As I mentioned a few weeks back, I am thrilled to have been included among the five-member jury for Spectrum 17, along with Bill Carman, Kerry Callen, Rebecca Guay, and Iain McCaig.
We convened in Kansas City, MO on February 26 to view nearly 6000 works! The morning started at 8:15AM when we met with Arnie and Cathy Fenner in the hotel lobby. We were escorted to Pershing Hall, which encompasses 15,000 square feet. I recall walking into the room, looking to the left, then to the right, and being astonished at how much material was laid out for viewing. Arnie then told us they would have to lay out the room again once or maybe two more times. (It turned out the room was filled almost a third time). There’s some pictures and video of the room at the Spectrum website here.
The five of us were armed with a cup of beans, with each jury member having a different color. Every piece of art had its own upside down cup with a small hole. Our instructions were simple. If you like the art, drop in a bean. Every piece of art that gets a majority vote (three or more beans) goes in the book. The different colored beans for each judge makes sure no double votes are cast by mistake by the same person. We also had the option of dropping in a paperclip to mark those pieces we felt were exceptional for consideration for a Gold or Silver Award. We were discouraged from talking to one another and started from different areas of the room to make our personal and anonymous choices.
Throughout the day I was really impressed by many things. I’d like to point out two of them. One was how fair the voting process is. Having the opportunity to vote on a pure anonymous level, and not knowing the names of the artists works I was viewing was a no pressure, comfortable experience allowing me to vote based on the merits of the individual art. The second thing was how great the Spectrum staff was. The kept us fed, provided plenty of breaks, and had everything taken care of. I felt relaxed, so viewing the nearly 6000 pieces of art didn’t seem overwhelming. I felt I could give the proper amount of time to each piece. It was a very smooth good day.
I admit I was disappointed to see the Comics category so sparse. Comics are my first love and I was especially looking forward to see the submissions. I hope to see this section grow in the coming years, so if you are a comic artist, I encourage you to submit your work. And, some sequential pages would be good, too! I only saw a few comic pages, with most of the entries being covers or splashes.
One (of the many) things that I liked was being able to view all of the art in a hard copy form, and not on a computer or in digital form. It was easy to go back and forth, and compare pieces to one another, go back to a certain area or table, and give each piece a good viewing.

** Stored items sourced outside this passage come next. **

Computed values

intermetallic CoNiCu₂ (I-4m2), (100) face, slab thickness = 7.1 Å | SevenNet-0 (machine-learned potential) | surface energy σ: 1.7 J/m²
ordered Cd₀.₅Zn₀.₅Te (P3m1), copper-for-cadmium substitution (site 3 of 3), 1/9 substitution | PET-OMAD-S (machine-learned potential) | substitution energy: 0.9 eV
intermetallic CaAu₂Cd (Fm-3m), (110) face, slab thickness = 4.9 Å | r2SCAN meta-GGA | calculated band-gap energy: 0.0 eV
Mo2AsP (Pmn21), (100) surface, 8.3 Å film | DFT-LDA (remark: doubtful: it includes the strain energy of another functional's geometry) | surface energy σ: 2.2 J/m²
DFT results

hexagonal LiRaPt2Al2 [P63/mmc]
functional: r²SCAN+rVV10
magnetic moment per atom: 0.00 Bohr magnetons per atom

trigonal MgAu8(2-1-11) surface [P-31m]
functional: DFT-r2SCAN
E_vac − E_F: 4.93 eV

delafossite AgRhO2 [R-3m]
functional: DFT-r2SCAN
atomic volume: 12.8 Å^3/atom

tetragonal Tl2AlF5(1 0 0) surface [P4/mmm]
functional: r²SCAN+rVV10
valence band maximum below the vacuum level: 6.47 eV

Pr3ZnPO4 [R-3m]
functional: DFT-r2SCAN
calculated density: 6.37 g/cm³
E_hull (compound itself excluded from the hull): 6 meV per atom

rhombohedral ScAs2Te2 [R-3m]
functional: r²SCAN+rVV10
E_form: -0.63 eV per atom

silicon–germanium with 45% germanium content, grown at 600 °C and doped with aluminum to 10^19.5 atoms/cm³
functional: our DFT code (r²SCAN)
log10 of the p-type carrier density in 1/cm³: 19.50
acceptor ionization energy E_A: 0.0216 eV
decimal logarithm of the solubility in atoms per cubic centimetre: 19.72
supersaturation (μ − μ_sat): -0.0734 eV

niobium-doped WS2 with a dopant concentration of 10^20.1 cm⁻³, grown at 1100 °C and anion share 0.8
functional: VASP (PBEsol with hybrid band edges)
log10 of the p-type carrier density in 1/cm³: 19.09
supersaturation (μ − μ_sat): -0.430 eV

tetragonal WRe2AlSi [I4mm], H in an interstitial position
functional: DFT-r2SCAN
binding energy of an extra hydrogen atom to the host lattice: -1.06 eV
ΔV_rel(H_i): 2.5 Å^3
change in the cell's net magnetic moment due to a single hydrogen interstitial: 0.00 Bohr magnetons

tetragonal KCd4P3 [P4/mmm]
functional: r²SCAN+rVV10
calculated bandgap: 0.64 eV

B2 TiRu(1 1 0) surface [Pm-3m]
functional: PET-MAD, on structures that it relaxed and DFT didn't
remark: on (110), nearest to Ru and Ti
dissociation barrier of adsorbed N2 (MLIP, on MLIP-relaxed structures): 1.34 eV
E_TS for N2 dissociation (relaxed and evaluated with an ML potential): -0.18 eV
E_ads(dissociated N2, adjacent fragments, MLIP//MLIP): -1.43 eV

rhombohedral lead metastannate [R-3]
functional: r²SCAN+rVV10
magnetic moment per atom: 0.00 Bohr magnetons per atom

4H polytype of SiC containing 10^20.7 Al dopant atoms/cm³ after 1700 °C growth in a 10^−3 bar hydrogen ambient with anion share 1 followed by annealing at 1250 °C
functional: VASP (PBEsol)
remark: hydrogen from H2 or its compound with the anion, whichever gives it the lower chemical potential; in holes, at the solubility limit
log10 of the maximum achievable doping in cm⁻³: 19.87

Na2VPN4 [I-4]
functional: DFT-r2SCAN
atomic volume: 12.4 Å^3/atom

trigonal Re3Ga2 [P-3m1]
functional: DFT-r2SCAN
calculated density: 15.45 g/cm³
E_coh: 5.50 eV per atom
D(E_F): 0.81 per eV per atom

rhombohedral potassium hexafluoroaurate(11-20) surface [R-3m]
functional: r²SCAN+rVV10
semilocal EA: 6.83 eV
ionisation energy I at the semilocal level: 9.50 eV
{"formula": "BaSrTiSnO6", "sg": "I-4, tetragonal", "xc": "GGA-PBEsol", "me* [m₀]": 0.55}
{"formula": "ordered Cd0.5Mg0.375Hg0.125S0.5Se0.5", "sg": "P3m1, trigonal", "xc": "GGA-PBE", "me* [m₀]": 0.14}
{"formula": "ordered Bi2Se1.5STe0.5", "sg": "Cm, monoclinic", "xc": "PBE+D3", "remark": "doubtful: the gap is so narrow that the bands may be inverted", "me* [m₀]": 0.18}
{"formula": "ordered Si1.5Ge0.5CO2", "sg": "C2, monoclinic", "xc": "PBE+D3(BJ)", "remark": "doubtful", "me* [m₀]": 0.66}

Arnie and Cathy gave us a time limit for viewing the three separate layouts of the room, since they wanted to make sure we had enough time for award considerations at the end. They explained this final process has gone long into the evening in previous years.

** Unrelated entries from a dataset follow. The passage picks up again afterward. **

Calculated properties

DFT-r2SCAN predicts that MgRh2Ge2 in P21/m, #11 has a formation energy of -0.51 eV/atom.

r2SCAN+rVV10 gives CaLa3Se4 in Pm-3m, #221 a formation energy of -2.26 eV/atom.

r2SCAN+rVV10 predicts that Ba2ScZrSe6 in Fm-3m has a formation energy of -1.87 eV/atom.

r2SCAN+U gives Ta3Mo(PO4)6 in R3, #146 a formation energy of -2.73 eV/atom.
amorphous InGaZnO4 of low density (5.53 g/cm³), O atom (neighbours Ga at 1.85 Å (which has 3 O), Zn at 1.94 Å (4 O), In at 2.12 Å (6 O); 2.89 Å from the defect) at an O vacancy (charge 0; the missing O was bonded to 1 In, 1 Ga and 1 Zn; nearest metals Ga at 1.6 Å, In at 1.8 Å, Zn at 1.9 Å, Zn at 3.1 Å and Zn at 3.1 Å) by HSE06 ΔSCF on r²SCAN geometries (remark: not checked against measurements; a learned potential made the glass; includes a lasting rearrangement of the glass) -> oxygen 1s core-level binding energy minus its mean value in the film without defects -0.40 eV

Well, it turns out we had a like-minded jury, as we made the award selections fairly quickly. It was pretty amazing how unified we were. Arnie and Cathy seemed happy with how quickly we made group decisions. I was surprised by how many pieces had multiple paperclips. It’s just staggering to think that out of 6000 pieces, that we were so close in aesthetics to have picked the same types of pieces. For instance, for the Unpublished section, we all picked multiple Eric Fortune pieces for award consideration. I was completely unfamiliar with his work at the time. I was impressed and dropped a few paperclips for his art. I think we had five or six Fortune pieces to choose from. The only other artist who came close to having as many pieces marked for awards was Sam Weber, who received two awards, one in the Advertising category and another in Editorial. We were all in the same groove. We whittled the ten or fifteen or so selections from each category down to a handful of pieces, then debated the merits of each piece until a majority decision could be made. Each jury member was great about listening and expressing his or her reasons why a piece of art should receive an award. It also helped that Arnie let us choose two pieces for a silver award for the Dimensional and Unpublished categories. In those two cases, we felt each of the four pieces were really deserving of a Silver award. You can view all of the award winners by clicking here.
It was a terrific weekend. Again, the Spectrum staff and the Fenner’s made the whole process so smooth and enjoyable, it left me relaxed and focused all day. It was an honor to be among this delightful group and have this opportunity.
Congratulations to everyone who makes it into Spectrum 17! The list of artist names selected for the book has been posted on the Spectrum website. You can view the results here.